Task brief:
Answer these questions from the passage on Oracle SERIALIZABLE below.
1. How should transactions behave under the SERIALIZABLE isolation level?
2. Which databases besides Oracle are named as using MVCC?
3. Into which table does transaction1 insert?

Breaking Oracle SERIALIZABLE

October 4, 2008

The SERIALIZABLE isolation level, is the highest isolation level for transactions. When transactions are executed under this isolation level, they should behave as they were being executed serially (one after another). However under Oracle, and all other databases that use Multi Version Concurrency Control (MVCC) like Postgresql, MySQL + InnoDb, it is possible to to break this behavior. At the moment I’m working on an STM implementation that also uses MVCC, so it suffers from the same problem, I’ll get back to this in another blogpost.

The problem

If we have 2 tables A (with column a) and table B (with column b). And two transactions, with SERIALIZABLE isolationlevel, execute the following statements concurrently:

transaction1 INSERT INTO B (SELECT COUNT(*) FROM A)

Stored data:
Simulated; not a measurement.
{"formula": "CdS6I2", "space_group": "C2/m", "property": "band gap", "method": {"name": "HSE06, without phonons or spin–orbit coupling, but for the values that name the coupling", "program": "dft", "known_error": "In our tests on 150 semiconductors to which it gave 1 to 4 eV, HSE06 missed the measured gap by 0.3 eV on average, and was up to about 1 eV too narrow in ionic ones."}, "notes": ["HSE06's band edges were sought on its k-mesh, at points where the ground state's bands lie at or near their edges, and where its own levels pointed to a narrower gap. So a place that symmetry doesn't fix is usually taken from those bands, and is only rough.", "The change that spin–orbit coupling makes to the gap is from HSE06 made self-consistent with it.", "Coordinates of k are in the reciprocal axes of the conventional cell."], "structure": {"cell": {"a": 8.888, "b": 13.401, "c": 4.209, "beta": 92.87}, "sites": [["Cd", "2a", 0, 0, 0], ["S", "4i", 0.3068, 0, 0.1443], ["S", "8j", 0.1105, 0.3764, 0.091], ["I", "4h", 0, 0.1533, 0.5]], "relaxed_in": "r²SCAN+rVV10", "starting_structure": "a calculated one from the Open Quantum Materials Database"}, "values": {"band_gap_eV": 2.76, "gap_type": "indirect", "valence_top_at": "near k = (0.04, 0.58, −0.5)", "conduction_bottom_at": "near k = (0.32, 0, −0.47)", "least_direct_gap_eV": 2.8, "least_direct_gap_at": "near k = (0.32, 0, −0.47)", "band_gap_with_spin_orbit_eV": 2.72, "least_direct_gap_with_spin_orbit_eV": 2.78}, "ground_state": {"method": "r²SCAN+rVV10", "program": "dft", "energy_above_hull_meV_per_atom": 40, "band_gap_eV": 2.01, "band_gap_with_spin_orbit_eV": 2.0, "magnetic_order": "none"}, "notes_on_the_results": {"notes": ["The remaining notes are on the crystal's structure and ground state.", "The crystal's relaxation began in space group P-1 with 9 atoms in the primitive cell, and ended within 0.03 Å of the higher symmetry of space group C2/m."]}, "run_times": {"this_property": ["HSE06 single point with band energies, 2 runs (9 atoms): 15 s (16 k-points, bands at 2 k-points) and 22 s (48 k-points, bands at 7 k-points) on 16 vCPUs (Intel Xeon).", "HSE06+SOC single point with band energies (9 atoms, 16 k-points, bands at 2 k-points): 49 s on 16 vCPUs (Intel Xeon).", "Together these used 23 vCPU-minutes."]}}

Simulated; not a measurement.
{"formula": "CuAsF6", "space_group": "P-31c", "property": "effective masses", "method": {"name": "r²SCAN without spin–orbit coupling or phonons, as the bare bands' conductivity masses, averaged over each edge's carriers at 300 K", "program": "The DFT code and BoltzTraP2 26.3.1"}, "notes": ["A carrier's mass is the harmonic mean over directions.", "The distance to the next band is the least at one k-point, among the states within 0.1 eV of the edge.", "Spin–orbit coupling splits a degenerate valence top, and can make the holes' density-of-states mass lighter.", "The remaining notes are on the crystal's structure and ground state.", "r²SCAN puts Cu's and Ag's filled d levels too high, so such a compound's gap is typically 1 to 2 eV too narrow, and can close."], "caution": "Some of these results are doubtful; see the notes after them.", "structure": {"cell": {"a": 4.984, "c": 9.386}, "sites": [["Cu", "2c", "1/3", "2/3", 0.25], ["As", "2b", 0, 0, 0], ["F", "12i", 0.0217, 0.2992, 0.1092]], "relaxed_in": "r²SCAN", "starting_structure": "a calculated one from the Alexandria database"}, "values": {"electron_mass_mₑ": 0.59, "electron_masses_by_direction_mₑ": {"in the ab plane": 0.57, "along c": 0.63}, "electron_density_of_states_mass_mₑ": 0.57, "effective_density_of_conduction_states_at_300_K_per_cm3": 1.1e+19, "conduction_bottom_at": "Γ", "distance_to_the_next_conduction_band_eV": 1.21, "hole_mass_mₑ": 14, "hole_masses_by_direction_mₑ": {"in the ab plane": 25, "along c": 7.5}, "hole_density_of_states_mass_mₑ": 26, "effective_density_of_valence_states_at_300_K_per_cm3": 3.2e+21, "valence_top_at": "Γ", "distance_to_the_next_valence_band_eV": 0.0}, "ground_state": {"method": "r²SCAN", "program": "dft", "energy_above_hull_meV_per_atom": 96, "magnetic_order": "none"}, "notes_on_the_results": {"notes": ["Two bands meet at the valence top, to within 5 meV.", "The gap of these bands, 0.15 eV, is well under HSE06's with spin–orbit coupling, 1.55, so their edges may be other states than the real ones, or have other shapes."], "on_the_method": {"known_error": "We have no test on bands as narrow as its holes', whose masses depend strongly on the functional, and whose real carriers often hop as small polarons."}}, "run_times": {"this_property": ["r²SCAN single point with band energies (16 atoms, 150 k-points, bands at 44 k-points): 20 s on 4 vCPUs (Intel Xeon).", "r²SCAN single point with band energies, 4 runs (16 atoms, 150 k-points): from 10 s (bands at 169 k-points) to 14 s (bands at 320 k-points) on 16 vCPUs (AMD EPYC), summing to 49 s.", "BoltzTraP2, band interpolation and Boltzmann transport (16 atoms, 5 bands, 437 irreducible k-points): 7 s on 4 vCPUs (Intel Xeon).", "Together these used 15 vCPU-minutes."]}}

Result of this exercise:
1. As if they were being executed serially, one after another.
2. Postgresql and MySQL + InnoDb.
3. Table B.